_WHAT TO DO_:
Using the blog text below on the Selangor water industry, please explain in one or two sentences why the Pahang-Selangor Water Transfer Project is said to threaten the traditional livelihood of many Orang Asli families.

_EXCERPTED TEXT_:
·····

Other solutions that could have been relentlessly pursued are upgrading existing plants so they can operate at full design capacity, which if carried out efficiently could be ready before 2014, as well as investing in water conservation through rainwater harvesting and recycling of water.

Further, others have also pointed out that the Pahang-Selangor Water Transfer Project would cost many Orang Asli families their traditional livelihood, since they occupy lands that would be flooded by the Kelau Dam. There are also possible ecosystem implications resulting from this project’s massive inter-state construction, which must be explored.

The Real McCoy

It is ironic that some have called on parties to stop politicising the Langat 2 deal. In fact, the real issue has been conveniently waylaid, that is the restructuring of the water industry in Selangor. In short, the federal government’s intention was to consolidate the fragmented water industry in Selangor (there are currently 4 private operators). However, two out of the four rejected the state government’s offer to buy over their companies, claiming the offers were not high enough.

Before any further decision can be made on water-related developments in the state, it seems clear that the first hurdle must be passed. That is, to ensure the water industry’s current state of limbo is resolved quickly. This is something the federal government through its ministry and water commission can expedite, since its role as policymaker is to monitor the situation and push for efficient outcomes.

Together with the state government, some bi-partisan co-operation is needed to seek a solution for the water industry: not just on the Langat 2 treatment plant, just one fragment of the larger equation, which is to settle the water industry’s future in Selangor, Kuala Lumpur and Putrajaya by returning to the original aims of the restructuring exercise.

Posted in Corruption, Economics, Selangor, Water | Leave a comment

Wading through the so-called “Water Crisis”

The BN government has been using the “water crisis” to spark fears in Selangor. This has been raised time and again, so it’s important to remember the real reasons behind its claim. This was first published in Selangor Times, in May 2012.

Wading through the so-called “Water Crisis”

Election fever is in the air, and the games have begun. Last month, Prime Minister Najib Abdul Razak stated that Selangor was heading towards a water crisis, after the state government blocked the building of the Langat 2 water treatment plant. He also said that this issue “should not have been politicised”, even though the state and federal governments are led by different parties. He also asked how Selangor could become a developed state if the people’s water supply was constantly disrupted.

·····

_COLLECTED DATA_:

[HSE06+D3(BJ)] rock-salt CsCl, (110) facet, 22.5 Å slab: electron affinity = 1.1 eV
[DFT-LDA] orthorhombic tridymite (SiO2) (#20), (110) facet, 13.1 Å slab: electron affinity = 5.3 eV [measured: SiO2 (amorphous): electron affinity = 0.9 eV (300 K, approximate)]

·····

_ANSWER SECTION_:
Many Orang Asli families would lose their traditional livelihood because they occupy lands that would be flooded by the Kelau Dam.